EXERCISE
Please answer these from the web page on immigration and mass murder:
(a) Which website does it name right after asking "Where does one find such facts?"
(b) What phrase does it quote from Theodore Roosevelt?
(c) According to the first comment, on what did the commenter's father's family come here?

Mohammed Reza Taheri-azar, the UNC graduate who ran his SUV over nine people on Chapel Hill campus and said he was "thankful for the opportunity to spread the will of Allah," was an Iranian.
Juan Corona, who murdered 25 people in California to be ranked with the likes of Ted Bundy and John Wayne Gacy, was a Mexican.
Where does one find such facts? On VDARE.com, a website that covers the dark side of diversity covered up by a politically correct media, which seem to believe it is socially unhealthy for us Americans to see any correlation at all between mass migrations and mass murder.


Nice cherry-picked stats, Pat. Of course, anyone willing to do a basic google search will quickly discover that us Native Americans aren't too shabby in the killing each other department. What about other mass murders that "real" Americans committed? Like the Amish schoolhouse murders, or all those postal workers, or all those school shootings in the 80s and 90s, or Hastings Arthur Wise, or Brenda Ann Spencer or Mark Barton or James Pough or Theodore Strelski or John List or Brian Uyesugi? (Wait, are we counting Hawaiians as Americans? What about American Indians?) Are you really going to blame this all on immigrants? What about other serial killers, like Bundy or Gacy? What is this supposed to prove, exactly?


are we really a better, safer, freer, happier, more united and caring country than we were before, against our will, we became what Theodore Roosevelt called "a polyglot boarding house for the world"?

The two have nothing to do with each other, Pat. There will always be crazies, there will always be assholes, and there will always be criminals. The BS factor comes in when you try to act as if the problem is with crazy berserker immigrants instead of us lilly-white "real" Americans, a position particularly ironic since the original Nativists would have run a kraut-mick like yourself out of town as soon as look at you.

Get a clue, Pat.

3 comments:

Anonymous said...

You have to consider the source - maybe he's off his meds.

Heck my father's family? Came here on the damn Mayflower and we were and are immigrants. Spare me the "hate anything brown or olive skinned" speech Pat.

And why isn't he getting fired like Imus for this bulldung?

GREAT post!

Anonymous said...

Echo. This post rocks.

quickdraw said...

As an Irish (not Scots-Irish) American I appreciate your pointing out his full ancestry.

RECORDED DATA

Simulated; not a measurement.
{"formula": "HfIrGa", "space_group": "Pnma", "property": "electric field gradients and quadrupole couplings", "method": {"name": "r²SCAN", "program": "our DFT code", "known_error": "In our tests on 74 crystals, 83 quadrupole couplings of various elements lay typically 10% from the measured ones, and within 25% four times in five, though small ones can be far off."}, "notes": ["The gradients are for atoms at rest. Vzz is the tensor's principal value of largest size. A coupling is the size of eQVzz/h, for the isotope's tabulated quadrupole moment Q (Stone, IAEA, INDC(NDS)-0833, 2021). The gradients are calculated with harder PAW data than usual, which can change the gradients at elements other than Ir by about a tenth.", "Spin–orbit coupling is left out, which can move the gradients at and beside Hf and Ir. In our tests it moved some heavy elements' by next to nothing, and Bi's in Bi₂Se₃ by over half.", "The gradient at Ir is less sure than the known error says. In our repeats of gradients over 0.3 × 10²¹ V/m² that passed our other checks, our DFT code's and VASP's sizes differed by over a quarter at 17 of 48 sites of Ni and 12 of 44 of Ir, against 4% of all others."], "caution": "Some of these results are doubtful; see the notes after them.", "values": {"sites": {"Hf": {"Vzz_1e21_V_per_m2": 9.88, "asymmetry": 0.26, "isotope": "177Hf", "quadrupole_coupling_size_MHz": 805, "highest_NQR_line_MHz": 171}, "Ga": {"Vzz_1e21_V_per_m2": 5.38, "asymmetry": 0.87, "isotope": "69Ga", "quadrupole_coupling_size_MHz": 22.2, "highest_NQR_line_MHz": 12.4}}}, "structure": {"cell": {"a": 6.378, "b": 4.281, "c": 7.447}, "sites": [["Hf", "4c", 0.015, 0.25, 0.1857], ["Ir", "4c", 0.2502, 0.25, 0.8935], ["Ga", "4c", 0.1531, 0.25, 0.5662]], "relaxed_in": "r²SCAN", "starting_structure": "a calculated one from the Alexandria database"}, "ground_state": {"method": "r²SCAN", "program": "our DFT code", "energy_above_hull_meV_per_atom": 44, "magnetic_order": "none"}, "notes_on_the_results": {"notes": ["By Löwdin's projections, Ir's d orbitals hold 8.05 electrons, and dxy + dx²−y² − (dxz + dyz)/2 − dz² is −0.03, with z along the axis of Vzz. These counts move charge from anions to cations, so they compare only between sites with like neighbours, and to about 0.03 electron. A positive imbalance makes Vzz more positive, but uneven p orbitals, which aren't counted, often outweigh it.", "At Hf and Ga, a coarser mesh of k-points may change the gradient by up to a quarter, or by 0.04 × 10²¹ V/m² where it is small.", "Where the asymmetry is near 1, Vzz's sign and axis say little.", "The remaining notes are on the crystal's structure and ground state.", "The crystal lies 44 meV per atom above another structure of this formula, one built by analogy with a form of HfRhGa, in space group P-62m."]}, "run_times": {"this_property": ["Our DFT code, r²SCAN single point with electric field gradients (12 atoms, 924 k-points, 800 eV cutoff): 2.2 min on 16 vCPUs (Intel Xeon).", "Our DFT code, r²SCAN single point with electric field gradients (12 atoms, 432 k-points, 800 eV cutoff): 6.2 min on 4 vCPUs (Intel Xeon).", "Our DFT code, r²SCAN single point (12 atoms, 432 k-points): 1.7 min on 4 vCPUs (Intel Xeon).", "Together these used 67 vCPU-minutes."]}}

EXERCISE ANSWER
(a) VDARE.com
(b) "a polyglot boarding house for the world"
(c) The Mayflower